Parmenter applies sophisticated modern concepts about geography, space, and organization and the implications of these to the Iroquois nation occupying most of the area to the south and east of today’s Lake Ontario. The Iroquois Native Americans are also known as the Iroquois League or the Five Nations for the five tribes of the Mohawks, Oneidas, Onondagas, Cayugas, and Senecas comprising the Iroquois group. They were also united by the same Native American language, though this language is found also outside of the Iroquois.
The Iroquois have attracted previous scholarly attention for their form of government–which has been seen as democratic, and possibly a model for aspects of early American democracy–and for the location, numbers, and alliances which had a role in conflict between France and Britain and its American colonies for control of this Lake Ontario region important for transportation, commerce, and settlement farther west.
The century and a half covered is the period of early French and English exploration and settlement. This is an especially fruitful period for study. The European presence was not strong or numerous enough to break up the Iroquois system; though toward the end the European presence did start to bring changes. For the most part in this period, accounts by European explorers, traders, and settlers in conjunction with official documents of interactions and archaeological findings of later centuries make for a particularly detailed, accurate, and informative study.

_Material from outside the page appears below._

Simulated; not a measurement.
{"material": "amorphous SiO₂/largely crystalline HfO₂ with an oxide layer of 75% Ge and 25% Nb", "family": "dipole layers between amorphous silica and largely crystalline hafnia", "design": {"dopant": "Nb", "codopant": "Ge", "share": 75}, "added_cations_1e14_per_cm2": {"Ge": 5.44, "Nb": 1.81}, "method": "Learned potentials made this structure. NEP89 quenched the two films, and PET-MAD relaxed them, and then, with every mass set to 25 u, melted the middle of the stack at 5000 K, held it at 3200 K for 4.5 ps, cooled it to 1400 K in 9 ps and then to 100 K, and relaxed it. r²SCAN at 500 eV (PAW, Γ point, dipole correction) then relaxed it for up to 12 steps, towards 0.12 eV/Å. Atoms tagged 0 stayed where the potentials put them, and those tagged 2 moved as one body. The undoped stacks' and crystalline oxides' values were calculated beforehand in the DFT code, with the same PAW files. A threshold shift is the vacuum step of a blank, which is the same stack with a layer of HfO₂, less this stack's.", "check_against_measurements": "This method missed its check: for six elements, differences between mean shifts were 0.32 V off, where 0.25 was allowed and predicting no change gives 0.44. That supports a large change's direction, and not its size. The other quantities are unchecked. No measured shift was compared for Ge. No measured shift was compared for Nb.", "limits": "There is no silicon channel, gate metal or fixed charge, and the layer was put at the interface by hand. The potentials have no explicit long-range electrostatics. PET-MAD's energies favour large dipoles more than r²SCAN's do, so it probably exaggerates differences between layers. The slab's free faces can set its gap. The melt's height is fixed by an assumed volume for each oxide, which the added thickness mostly repeats.", "note": "This is one small glass. Its step scatters from glass to glass by 0.6 to 1.2 V, depending on the layer, so only the mean of many is a prediction. A state's shares are as the DFT code divides it among the atoms, and another division would give other shares.", "zero_of_the_shifts": "The blank only adds HfO₂ to HfO₂, which should shift nothing, yet its vacuum step lies 0.26 ± 0.05 V from that of the stack with no layer, for an unknown cause. So the zero of these shifts is unsure by about that much, and those from the blank were mostly more negative than the measured ones. This layer's mean shift is negative from the blank and positive from the stack with no layer, so the calculation doesn't show which way it moves a threshold.", "threshold_shift_of_all_cells_V": {"mean": -0.084, "standard_error": 0.078, "cells": 128, "mean_from_the_stack_with_no_layer": 0.18}, "r2SCAN": {"vacuum_step_hafnia_less_silica_eV": -1.833, "slab_gap_eV": 3.612, "highest_filled_state_shares": {"O": 0.96, "Si": 0.0, "Hf": 0.03, "Ge": 0.01, "Nb": 0.0}, "lowest_empty_state_shares": {"O": 0.45, "Si": 0.0, "Hf": 0.53, "Ge": 0.02, "Nb": 0.0}, "threshold_shift_V": 0.137, "largest_force_left_eV_per_angstrom": 0.12, "dopants": {"Ge": {"effective_coordination_number": 4.1, "oxygen_bond_angstrom": 1.757, "share_of_its_oxygens_on_Si": 0.33, "share_of_its_oxygens_on_Hf": 0.48}, "Nb": {"effective_coordination_number": 4.92, "oxygen_bond_angstrom": 1.918, "share_of_its_oxygens_on_Si": 0.7, "share_of_its_oxygens_on_Hf": 0.3}}, "Si_O_Si_bridges": 40, "oxygens_on_one_Si": 16, "O_O_bonds": 0}, "structure_from_the_learned_potentials": {"cell_angstrom": [10.5, 10.5, 29.0], "elements": "O O O O O Si Si O O O O O O O Si O O Si O O O Si Si Si Si O O Si O O O Si O Si O O O O O O O Si O O O Si O Si O O Si Si O O Si O Si O O Si Si O O O Si O Si O O Si O Si O O O O Hf Hf O Hf Hf O O O O O O O O Hf O O Hf Hf O Hf O Hf Hf O O O Hf O Hf Hf O Hf O Hf O O O O Hf O Hf Hf O Hf O Hf O Hf O O O O O O O O O O O O O O O Hf Hf Hf O O O O Ge O Ge O O Ge Nb O Ge Ge O O O O O O Nb O Ge O O O O", "tags": "0001000011000001111000010111010011111001001001101011111011010011100111102112122122111112222121222111112112221121221212221112111222121122212121121111111111111111111111111", "positions_angstrom": [[8.595, 2.858, 5.043], [7.49, 2.323, 7.353], [4.572, 2.184, 7.638], [9.924, 2.247, 12.981], [8.938, 7.068, 8.295], [7.246, 3.088, 5.944], [4.482, 1.883, 6.048], [7.182, 4.684, 6.227], [8.177, 3.834, 11.981], [4.042, 3.909, 11.995], [0.291, 10.341, 7.708], [3.583, 8.041, 5.591], [9.866, 8.601, 6.002], [5.073, 6.066, 6.155], [10.054, 2.414, 5.645], [8.207, 5.546, 14.069], [6.437, 6.906, 15.622], [4.604, 1.287, 9.009], [3.564, 4.71, 9.538], [5.875, 2.416, 5.364], [7.478, 7.368, 6.193], [3.532, 6.531, 6.195], [8.811, 2.454, 8.275], [2.637, 8.095, 15.019], [6.568, 6.095, 6.73], [8.506, 3.666, 9.324], [7.8, 9.201, 15.608], [0.202, 0.933, 13.48], [2.935, 6.519, 7.716], [2.339, 6.321, 12.016], [10.207, 0.818, 5.307], [3.209, 9.513, 6.179], [4.83, 2.366, 10.148], [9.989, 9.079, 11.616], [0.305, 10.274, 12.339], [6.359, 10.344, 11.275], [9.023, 1.152, 9.189], [2.65, 5.409, 5.382], [6.499, 6.269, 8.351], [6.113, 4.492, 10.428], [4.184, 0.282, 5.803], [2.167, 3.931, 5.923], [1.254, 5.967, 9.64], [8.343, 9.506, 7.82], [10.048, 2.59, 7.255], [7.662, 6.919, 9.294], [0.193, 7.616, 11.612], [9.527, 10.202, 8.717], [8.142, 5.983, 10.494], [0.786, 3.398, 5.219], [1.502, 7.082, 10.827], [1.78, 5.818, 13.463], [9.862, 9.402, 10.042], [2.122, 8.423, 10.131], [6.861, 5.466, 14.92], [2.064, 4.099, 7.557], [3.236, 9.322, 9.381], [3.99, 7.236, 14.681], [1.741, 9.798, 5.583], [7.725, 4.41, 10.557], [8.673, 8.107, 7.025], [3.147, 9.31, 7.781], [5.815, 4.712, 13.905], [4.611, 8.685, 9.96], [6.014, 9.491, 9.947], [3.262, 2.797, 5.518], [2.335, 5.307, 8.628], [7.137, 8.346, 9.824], [5.804, 0.179, 8.839], [4.608, 3.921, 10.483], [7.328, 0.606, 13.744], [0.245, 10.005, 6.118], [3.954, 2.704, 23.89], [5.251, 2.652, 20.298], [1.681, 1.459, 13.845], [1.512, 2.704, 23.951], [6.375, 0.895, 19.692], [2.662, 4.453, 23.525], [9.162, 7.953, 21.936], [9.619, 0.904, 19.55], [0.073, 6.202, 22.426], [9.202, 9.708, 23.887], [6.877, 4.667, 16.335], [9.439, 9.45, 17.962], [7.251, 4.579, 18.763], [9.516, 6.084, 19.888], [2.839, 3.273, 18.366], [9.202, 2.707, 23.889], [6.76, 2.705, 23.944], [2.66, 0.953, 23.524], [6.441, 0.955, 22.125], [4.266, 5.319, 17.834], [7.908, 4.454, 23.518], [3.97, 4.386, 19.759], [1.512, 9.701, 23.949], [0.075, 2.705, 22.42], [9.164, 0.961, 21.933], [10.418, 6.006, 17.743], [2.903, 10.318, 20.386], [4.948, 10.001, 20.349], [2.977, 0.707, 16.379], [8.588, 8.906, 12.379], [2.661, 7.952, 23.526], [3.003, 0.834, 18.803], [2.906, 4.282, 16.519], [5.323, 6.205, 22.416], [6.437, 4.455, 22.127], [7.908, 7.954, 23.518], [5.367, 5.927, 20.114], [8.1, 3.263, 17.056], [3.914, 0.955, 21.939], [9.452, 6.977, 16.363], [6.761, 6.206, 23.942], [3.954, 9.707, 23.896], [9.375, 8.268, 19.69], [3.912, 7.959, 21.939], [2.808, 7.068, 18.365], [7.911, 0.955, 23.516], [1.19, 0.954, 22.135], [0.076, 9.702, 22.42], [7.745, 7.542, 18.335], [8.839, 4.162, 19.888], [2.531, 5.726, 19.814], [5.324, 2.705, 22.417], [2.581, 8.405, 16.6], [5.664, 0.478, 17.986], [0.614, 7.548, 18.753], [1.188, 4.456, 22.139], [1.514, 6.202, 23.957], [3.957, 6.205, 23.893], [10.255, 2.701, 20.366], [6.762, 9.706, 23.944], [2.87, 8.842, 19.205], [0.21, 9.772, 20.349], [9.159, 4.461, 21.934], [3.91, 4.459, 21.936], [9.202, 6.204, 23.898], [8.023, 2.185, 19.088], [1.189, 7.949, 22.137], [4.178, 9.771, 17.532], [5.323, 9.706, 22.421], [6.096, 6.228, 18.249], [6.033, 8.46, 13.254], [6.439, 7.956, 22.127], [7.983, 10.096, 19.953], [2.692, 9.48, 14.149], [8.261, 0.37, 15.208], [1.494, 7.095, 14.425], [7.092, 9.723, 12.706], [4.453, 3.377, 15.718], [2.777, 4.742, 14.282], [8.559, 8.37, 16.919], [4.336, 3.534, 13.848], [0.428, 1.238, 18.131], [5.464, 8.173, 14.859], [3.022, 0.644, 14.591], [5.035, 9.603, 15.711], [9.718, 4.112, 18.006], [7.81, 1.406, 16.48], [9.962, 0.326, 14.809], [4.29, 1.6, 13.801], [0.404, 4.978, 13.263], [9.319, 4.009, 13.524], [1.555, 2.908, 16.249], [1.967, 1.811, 17.585], [1.726, 5.857, 17.001], [9.092, 3.434, 15.287], [3.297, 0.449, 9.584], [4.825, 7.837, 17.957]]}, "structure_after_r2SCAN": {"cell_angstrom": [10.5, 10.5, 29.0], "elements": "O O O O O Si Si O O O O O O O Si O O Si O O O Si Si Si Si O O Si O O O Si O Si O O O O O O O Si O O O Si O Si O O Si Si O O Si O Si O O Si Si O O O Si O Si O O Si O Si O O O O Hf Hf O Hf Hf O O O O O O O O Hf O O Hf Hf O Hf O Hf Hf O O O Hf O Hf Hf O Hf O Hf O O O O Hf O Hf Hf O Hf O Hf O Hf O O O O O O O O O O O O O O O Hf Hf Hf O O O O Ge O Ge O O Ge Nb O Ge Ge O O O O O O Nb O Ge O O O O", "tags": "0001000011000001111000010111010011111001001001101011111011010011100111102112122122111112222121222111112112221121221212221112111222121122212121121111111111111111111111111", "positions_angstrom": [[8.595, 2.858, 5.043], [7.49, 2.323, 7.353], [4.572, 2.184, 7.638], [9.979, 2.198, 13.009], [8.938, 7.068, 8.295], [7.246, 3.088, 5.944], [4.482, 1.883, 6.048], [7.182, 4.684, 6.227], [8.255, 3.837, 11.985], [4.1, 3.918, 12.018], [0.291, 10.341, 7.708], [3.583, 8.041, 5.591], [9.866, 8.601, 6.002], [5.073, 6.066, 6.155], [10.054, 2.414, 5.645], [8.316, 5.505, 14.108], [6.522, 6.838, 15.637], [4.612, 1.292, 9.013], [3.578, 4.723, 9.547], [5.875, 2.416, 5.364], [7.478, 7.368, 6.193], [3.532, 6.531, 6.195], [8.811, 2.454, 8.275], [2.725, 8.039, 15.062], [6.568, 6.095, 6.73], [8.528, 3.672, 9.323], [7.921, 9.124, 15.69], [0.261, 0.881, 13.504], [2.935, 6.519, 7.716], [2.394, 6.317, 12.036], [10.207, 0.818, 5.307], [3.209, 9.513, 6.179], [4.82, 2.376, 10.149], [10.037, 9.074, 11.61], [0.376, 10.251, 12.336], [6.362, 10.326, 11.311], [9.016, 1.149, 9.187], [2.65, 5.409, 5.382], [6.499, 6.269, 8.351], [6.149, 4.467, 10.445], [4.184, 0.282, 5.803], [2.167, 3.931, 5.923], [1.268, 5.954, 9.662], [8.343, 9.506, 7.82], [10.048, 2.59, 7.255], [7.662, 6.918, 9.297], [0.233, 7.609, 11.621], [9.527, 10.202, 8.717], [8.151, 5.988, 10.498], [0.786, 3.398, 5.219], [1.542, 7.069, 10.846], [1.865, 5.782, 13.485], [9.891, 9.402, 10.038], [2.16, 8.405, 10.143], [6.966, 5.404, 14.949], [2.064, 4.099, 7.557], [3.254, 9.315, 9.38], [4.072, 7.186, 14.694], [1.741, 9.798, 5.583], [7.761, 4.41, 10.568], [8.673, 8.107, 7.025], [3.147, 9.31, 7.781], [5.925, 4.655, 13.928], [4.636, 8.684, 9.948], [6.032, 9.497, 9.96], [3.262, 2.797, 5.518], [2.335, 5.307, 8.628], [7.154, 8.35, 9.834], [5.827, 0.197, 8.866], [4.63, 3.932, 10.488], [7.355, 0.531, 13.806], [0.245, 10.005, 6.118], [4.092, 2.588, 23.964], [5.398, 2.543, 20.374], [1.728, 1.403, 13.912], [1.65, 2.587, 24.025], [6.522, 0.781, 19.758], [2.799, 4.337, 23.599], [9.299, 7.836, 22.01], [9.761, 0.785, 19.586], [0.211, 6.086, 22.5], [9.34, 9.592, 23.96], [7.002, 4.62, 16.379], [9.577, 9.388, 18.05], [7.393, 4.475, 18.815], [9.645, 5.973, 19.952], [3.009, 3.181, 18.412], [9.339, 2.591, 23.963], [6.898, 2.589, 24.017], [2.798, 0.837, 23.598], [6.579, 0.839, 22.199], [4.408, 5.222, 17.883], [8.045, 4.338, 23.592], [4.121, 4.294, 19.82], [1.65, 9.585, 24.023], [0.213, 2.588, 22.494], [9.302, 0.845, 22.007], [10.55, 5.916, 17.816], [3.057, 10.232, 20.439], [5.097, 9.896, 20.432], [3.111, 0.638, 16.422], [8.638, 8.909, 12.374], [2.798, 7.836, 23.6], [3.187, 0.745, 18.862], [3.033, 4.212, 16.564], [5.461, 6.089, 22.49], [6.575, 4.339, 22.2], [8.046, 7.838, 23.592], [5.523, 5.816, 20.167], [8.234, 3.205, 17.08], [4.051, 0.839, 22.013], [9.572, 6.896, 16.456], [6.899, 6.089, 24.016], [4.092, 9.591, 23.97], [9.505, 8.168, 19.773], [4.05, 7.843, 22.013], [2.949, 6.983, 18.419], [8.048, 0.839, 23.59], [1.327, 0.838, 22.209], [0.214, 9.586, 22.494], [7.868, 7.468, 18.39], [8.982, 4.041, 19.942], [2.687, 5.638, 19.87], [5.461, 2.588, 22.491], [2.704, 8.318, 16.653], [5.833, 0.348, 18.05], [0.734, 7.455, 18.827], [1.325, 4.339, 22.213], [1.652, 6.086, 24.031], [4.094, 6.089, 23.967], [10.392, 2.579, 20.435], [6.9, 9.59, 24.018], [3.019, 8.756, 19.265], [0.344, 9.664, 20.427], [9.296, 4.345, 22.008], [4.048, 4.343, 22.01], [9.34, 6.088, 23.972], [8.167, 2.073, 19.14], [1.327, 7.833, 22.211], [4.325, 9.678, 17.569], [5.46, 9.59, 22.494], [6.237, 6.127, 18.286], [6.117, 8.394, 13.269], [6.577, 7.84, 22.201], [8.124, 9.985, 20.034], [2.774, 9.433, 14.211], [8.327, 0.292, 15.244], [1.575, 7.044, 14.467], [7.132, 9.687, 12.714], [4.562, 3.334, 15.721], [2.866, 4.706, 14.301], [8.704, 8.313, 16.995], [4.423, 3.498, 13.853], [0.617, 1.128, 18.213], [5.555, 8.1, 14.872], [3.089, 0.602, 14.629], [5.164, 9.52, 15.756], [9.852, 4.016, 18.06], [7.907, 1.359, 16.503], [10.017, 0.249, 14.816], [4.338, 1.558, 13.816], [0.498, 4.933, 13.267], [9.409, 3.973, 13.529], [1.684, 2.841, 16.329], [2.135, 1.725, 17.641], [1.85, 5.776, 17.067], [9.204, 3.406, 15.307], [3.315, 0.44, 9.589], [4.955, 7.737, 18.012]]}, "run_times": ["melt and quench of 2 cells with the learned potential PET-MAD, 64 runs (169 atoms): 3,325 to 6,371 s each on 4 vCPUs (AMD EPYC, Intel Xeon).", "r²SCAN relaxation, 128 runs (169 atoms): 109 to 1,990 s each on 16 vCPUs (AMD EPYC, Intel Xeon).", "HSE06 single point, 4 runs (169 atoms): 419 to 728 s each on 16 vCPUs (AMD EPYC, Intel Xeon)."]}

The first Europeans encountered an Iroquois social system “possessed [of] centuries of experience with building reciprocal relations between people and communities that extended over spatial distances and that were sustained by frequent human movements for political, ceremonial, and economic purposes.” This work “explains how Iroquois people translated spatial concepts embedded in their traditional philosophy into actions that engaged new challenges and opportunities brought about by early European intrusions on the borders of their homelands” while keeping their core values and cultural cohesion until finally overwhelmed by European development.